Reputation: 51
We have to make a custom dataset for object detection for CNN. So we're going to note objects for detection with bounding boxes. I referred to several guides for object detection labeling like PASCAL. However, we encountered an issue for labeling.
If we want to label people in dataset images, do we need to label all visible objects(=people) in a picture? If we skip some objects(=people) in a picture, does it effect on object detection? I added some examples for labeling. Image (1) is a case of labeling all visible people in an image. And in Image (2), we just labeled some people in entire image.
Is Image (2) influence bad effect on object detection? It it does, we're going to label all visible objects as possible in an image.
(Image 1) Labeling all visible objects in a picture
(Image 2) Labeling some visible objects in a picture
Upvotes: 2
Views: 2293
Reputation: 866
Object detection models usually consist of 2 basic building blocks:
The first block generates various region proposals. As its name suggest, the region proposal is a candidate region that might contain an object. The second block receives every region proposal and classify it.
If you neglected a true positive object within the image, then you force the object detection model to label this true positive object as background.
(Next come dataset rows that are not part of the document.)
Relaxed structures: amorphous SiO2/HfO2 with an oxide layer of 75% Ba and 25% Pa

Each slab has the added oxide between SiO2 below and HfO2 above. Learned potentials melted, quenched and relaxed it. DFT then relaxed only its middle, for up to 12 steps.

A slab (Ba6Hf24O107Pa2Si24), relaxed in r2SCAN:
163
Lattice="10.5 0 0 0 10.5 0 0 0 30" pbc="T T F"
O 6.974 1.133 5.294
O 1.548 0.157 5.518
O 4.211 0.313 5.475
O 9.504 0.503 5.484
O 8.792 3.213 5.484
Si 8.408 1.641 5.883
O 10.424 8.464 6.012
Si 5.689 0.572 6.145
O 9.564 5.928 6.132
Si 2.854 0.858 6.19
Si 0.152 10.073 6.178
O 3.076 2.492 6.265
Si 8.686 4.574 6.429
O 7.142 5.053 6.411
O 6.045 9.573 6.639
Si 9.586 7.378 6.909
O 4.683 4.481 7.027
O 8.088 7.968 7.008
O 5.433 1.809 7.181
Si 4.251 2.934 7.327
O 8.391 1.663 7.517
Si 5.97 5.375 7.474
O 5.741 6.997 7.553
Si 6.633 8.383 7.552
O 2.651 0.529 7.801
O 0.215 10.229 7.813
O 0.504 2.255 7.856
O 9.149 4.119 7.923
Si 9.465 2.589 8.319
Si 1.196 0.878 8.434
O 10.138 7.206 8.442
O 3.826 2.789 8.866
O 6.43 4.784 8.91
O 6.766 9.087 8.994
O 6.341 2.128 9.662
Si 0.211 6.553 9.836
O 9.06 2.355 9.874
O 1.171 0.741 9.996
O 1.779 7.051 9.955
Si 4.912 2.729 10.122
O 0.308 4.934 10.208
O 4.644 6.484 10.222
Si 5.879 5.401 10.335
Si 6.706 9.527 10.543
Si 7.676 1.824 10.554
O 7.761 0.222 10.692
Si 3.076 6.478 10.825
O 9.611 7.098 10.941
O 5.231 4.082 11.001
O 2.776 4.877 10.977
O 5.189 9.869 11.084
O 7.163 5.87 11.196
O 4.292 1.868 11.312
Si 1.293 4.34 11.411
Si 1.38 1.076 11.546
O 7.277 8.356 11.504
O 1.439 2.718 11.621
Si 8.196 7.029 11.72
O 2.666 0.196 12.013
Si 4.288 0.402 12.034
O 7.381 2.442 11.998
O 3.082 7.303 12.19
O 0.14 0.507 12.376
O 1.024 5.033 12.835
O 9.321 3.409 13.346
O 8.408 6.878 13.325
O 4.866 0.497 13.495
Si 8.039 2.461 13.508
Ba 5.254 8.171 13.725
Si 9.988 0.119 13.806
O 8.545 0.899 13.836
Ba 4.426 3.235 13.795
O 9.918 8.952 13.895
Pa 1.959 7.238 14.195
O 6.87 2.842 14.546
Si 8.641 8.058 14.495
Hf 0.228 4.111 14.591
O 3.431 5.96 14.626
O 2.852 8.988 14.625
O 7.379 8.986 14.577
O 0.339 0.563 15.063
O 0.519 5.985 15.229
O 1.693 3.066 15.385
O 8.934 7.407 15.944
O 9.621 3.317 16.047
Ba 6.946 0.447 16.092
O 4.976 8.768 16.224
O 1.942 7.678 16.56
Hf 0.266 1.77 16.661
Pa 3.359 9.472 16.974
Ba 7.798 4.984 17.122
Ba 2.747 4.854 17.174
Hf 0.09 7.243 17.159
O 1.904 0.64 17.506
O 9.167 0.83 17.464
O 4.785 0.547 17.552
O 5.237 5.385 17.569
O 0.167 5.551 17.932
O 0.275 2.531 18.669
O 3.835 8.095 18.812
O 0.079 8.316 18.784
O 6.84 7.409 19.04
O 3.631 2.672 19.057
O 7.031 1.987 19.155
Hf 5.098 6.392 19.192
Hf 5.14 1.161 19.424
Hf 9.1 1.263 19.443
Hf 1.861 1.55 19.484
O 8.188 4.646 19.549
O 3.125 5.45 19.74
O 3.249 0.156 19.957
O 8.518 9.966 20.081
O 0.377 0.383 20.234
O 5.653 9.98 20.33
Ba 0.061 4.973 20.422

This heavily affects the learning experience of the model. Think of it for a while. You ask the model to do different classifications for the same sort of object.
As a conclusion, you have to label each true positive object to the model.
Upvotes: 4
Reputation: 6386
Yes it is important, if you skip some persons the network will only partially learn how to detect and regress a person location. The network may be resilient to few labelling errors but not as many as in your second example image.
To train an accurate network you need to label every visible object instance and if you want your network to be resilient to object obfuscation you should label partially masked objects too.
You can easily verify this behaviour by training two networks: one with all labels and the other one with half of them.
Upvotes: 1